Since the original version of this rebuttal was published, advances in tracking the former extent of Arctic sea-ice have been dramatic. They are starting to provide important clues regarding the onset of the LIA. Miles et al. (2020) presented a reconstruction of sea ice export from the Arctic Ocean over the past 1400 years, using a spatial network of proxy records. They found robust evidence for a previously unknown period of extreme export of sea ice that commenced abruptly around the year 1300 and terminated in the late 1300s. The pulse of ice along East Greenland resulted in downstream increases in polar waters and ocean stratification that was sustained during subsequent centuries. Such an intense injection of fresh water into the North Atlantic Ocean could have so disrupted the ocean's circulation that the warm water currents of the Gulf Stream were weakened. That would have inhibited their moving so much heat around the Northern Hemisphere. Such a change would in turn have cooled countries adjacent to the North Atlantic, in a regional cooling phenomenon - which the LIA certainly was.
Can We Draw a Conclusion?
To some extent, the climatic shift of the LIA remains subject to speculation. Variable output from the Sun was most marked long after the LIA onset. From the end of the LIA to the 1950s, the Sun’s output increased, so its role may have been important. But since then, the Sun has slowly grown quieter, yet the temperature on Earth has continued to go up (fig. 2). This shows that whilst the Sun has an obvious role as an external climate forcing agent, it's not the only one out there. Modern global warming is mostly the result of adding manmade greenhouse gases to the atmosphere as the result of fossil fuel combustion.

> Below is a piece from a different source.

-17.4], "spread": [5.3, 4.2, 2.9, 1.7]}}, {"equation": "Si–H* + Si₂H₆ → Si–SiH₂(SiH₃)* + H₂", "vibrations": "calculated and estimated", "over_its_transition_state_from_the_bound_molecule": {"log10_prefactor_per_second_at_250_C": 12.0, "log10_rate_constant_per_second": {"r²SCAN+rVV10": [-17.4, -11.8, -8.0, -5.2], "rev-vdW-DF2": [-16.7, -11.2, -7.5, -4.8], "optB88-vdW": [-18.0, -12.2, -8.3, -5.5], "HSE06-D3(BJ)": [-17.2, -11.6, -7.8, -5.1], "ωB97M-V": [-21.7, -15.3, -10.9, -7.7], "spread": [5.0, 4.1, 3.4, 2.9]}}, "log10_rate_per_site_per_second_if_it_were_the_only_reaction": {"r²SCAN+rVV10": [-26.3, -21.0, -17.4, -14.7], "rev-vdW-DF2": [-25.3, -20.2, -16.7, -14.2], "optB88-vdW": [-25.5, -20.3, -16.8, -14.3], "HSE06-D3(BJ)": [-24.7, -19.7, -16.3, -13.8], "ωB97M-V": [-29.7, -23.8, -19.7, -16.7], "spread": [5.0, 4.1, 3.4, 2.9]}}]}, "run_times": ["placing of the adsorbate's starts, by geometry alone: 4 s on 4 vCPUs (AMD EPYC).", "relaxations with a learned potential, and not DFT, 2 runs (92 atoms): 2 to 25 s each on one shared H100.", "anneals by molecular dynamics, and relaxations with a learned potential, and not DFT, 5 runs (87 to 92 atoms): 32 to 72 s each on one shared H100.", "search for poses with the learned potential PET-MAD-S 1.6.0 and D3 (92 atoms): 704 s on 16 vCPUs (Intel Xeon).", "r²SCAN+rVV10 relaxation, with the learned potential PET-MAD choosing the steps, 19 runs (84 to 92 atoms): 31 to 124 s each on 16 vCPUs (AMD EPYC, Intel Xeon).", "r²SCAN+rVV10 single point, with a search for lower electronic states, 26 runs (84 to 92 atoms): 54 to 266 s each on 16 vCPUs (AMD EPYC, Intel Xeon).", "r²SCAN+rVV10 relaxation of a molecule in the DFT code, with the learned potential PET-MAD choosing the steps, 4 runs (2 to 8 atoms): 16 to 22 s each on 8 vCPUs (AMD EPYC, Intel Xeon).", "r²SCAN+rVV10 single point of a molecule in the DFT code, with a search for lower electronic states, 4 runs (2 to 8 atoms): 19 to 26 s each on 8 vCPUs (AMD EPYC, Intel Xeon).", "search for the step's paths with the learned potential PET-MAD and D3(BJ), 5 runs (92 atoms): 817 to 3,700 s each on 16 vCPUs (AMD EPYC).", "first guesses at the step's saddles with the learned potential PET-MAD and D3(BJ), 5 runs (92 atoms): 138 to 299 s each on 16 vCPUs (AMD EPYC, Intel Xeon).", "searches for saddles and their ends with a learned potential, and not DFT, 15 runs (92 atoms): 7 to 744 s each on one shared H100.", "turning groups about their bonds, with no energies, 5 runs: 3 to 4 s each on 4 vCPUs (AMD EPYC).", "checks of the proposed structures with the learned potential PET-MAD and D3(BJ), 5 runs (92 atoms): 49 to 71 s each on 8 vCPUs (AMD EPYC, Intel Xeon).", "r²SCAN+rVV10 search for saddles and their ends in the DFT code, with the learned potential PET-MAD choosing the steps, 4 runs (92 atoms): 350 to 2,678 s each on 32 vCPUs (AMD EPYC, Intel Xeon).", "rev-vdW-DF2 single point of a molecule in the DFT code, with a search for lower electronic states, 4 runs (2 to 8 atoms): 12 to 16 s each on 8 vCPUs (AMD EPYC, Intel Xeon).", "optB88-vdW single point of a molecule in the DFT code, with a search for lower electronic states, 4 runs (2 to 8 atoms): 12 to 16 s each on 8 vCPUs (AMD EPYC, Intel Xeon).", "HSE06-D3(BJ) single point of a molecule in the DFT code, with a search for lower electronic states, 4 runs (2 to 8 atoms): 14 to 38 s each on 8 vCPUs (AMD EPYC, Intel Xeon).", "ωB97M-V single point of a molecule in the DFT code, with a search for lower electronic states, 4 runs (2 to 8 atoms): 35 to 198 s each on 8 vCPUs (AMD EPYC, Intel Xeon).", "rev-vdW-DF2 single point, with a search for lower electronic states, 2 runs (84 to 92 atoms): 56 to 112 s each on 16 vCPUs (AMD EPYC, Intel Xeon).", "optB88-vdW single point, with a search for lower electronic states, 2 runs (84 to 92 atoms): 60 to 136 s each on 16 vCPUs (Intel Xeon).", "HSE06-D3(BJ) single point, with a search for lower electronic states, 2 runs (84 to 92 atoms): 251 to 356 s each on 16 vCPUs (AMD EPYC).", "ωB97M-V single point, with a search for lower electronic states, 2 runs (84 to 92 atoms): 1,296 to 1,958 s each on 16 vCPUs (AMD EPYC, Intel Xeon).", "rev-vdW-DF2 single points on 4 structures in the DFT code, with a search for lower electronic states, 3 runs (92 atoms): 162 to 188 s each on 16 vCPUs (AMD EPYC, Intel Xeon).", "optB88-vdW single points on 4 structures in the DFT code, with a search for lower electronic states, 3 runs (92 atoms): 170 to 578 s each on 16 vCPUs (AMD EPYC, Intel Xeon).", "HSE06-D3(BJ) single points on 4 structures in the DFT code, with a search for lower electronic states, 3 runs (92 atoms): 1,147 to 3,315 s each on 16 vCPUs (AMD EPYC, Intel Xeon).", "ωB97M-V single points on 4 structures in the DFT code, with a search for lower electronic states, 3 runs (92 atoms): 4,396 to 8,811 s each on 16 vCPUs (AMD EPYC, Intel Xeon).", "rev-vdW-DF2 single points on 3 structures in the DFT code, with a search for lower electronic states (92 atoms): 432 s on 16 vCPUs (Intel Xeon).", "optB88-vdW single points on 3 structures in the DFT code, with a search for lower electronic states (92 atoms): 120 s on 16 vCPUs (AMD EPYC).", "HSE06-D3(BJ) single points on 3 structures in the DFT code, with a search for lower electronic states (92 atoms): 1,007 s on 16 vCPUs (AMD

Fig. 2: Annual global temperature change (thin light red) with 11 year moving average of temperature (thick dark red). Temperature from NASA GISS. Annual Total Solar Irradiance (thin light blue) with 11 year moving average of TSI (thick dark blue). TSI from 1880 to 1978 from Krivova et al. 2007. TSI from 1979 to 2015 from the World Radiation Center (see their PMOD index page for data updates). Plots of the most recent solar irradiance can be found at the Laboratory for Atmospheric and Space Physics LISIRD site.
Instead, internal climate variability, driven by abrupt and drastic changes to Arctic sea-ice, are increasingly being pointed at as the trigger for the LIA. Such an event has now been detected and will come under further scrutiny in the coming years. The end of the LIA coincided with recovering Solar output plus increasing greenhouse gas emissions with growing industrialisation. Like many changes in climate, there's no single cause and different mechanisms can dominate at different times. Today, there's no doubt about the chief agent of rising temperatures and it's not the Sun!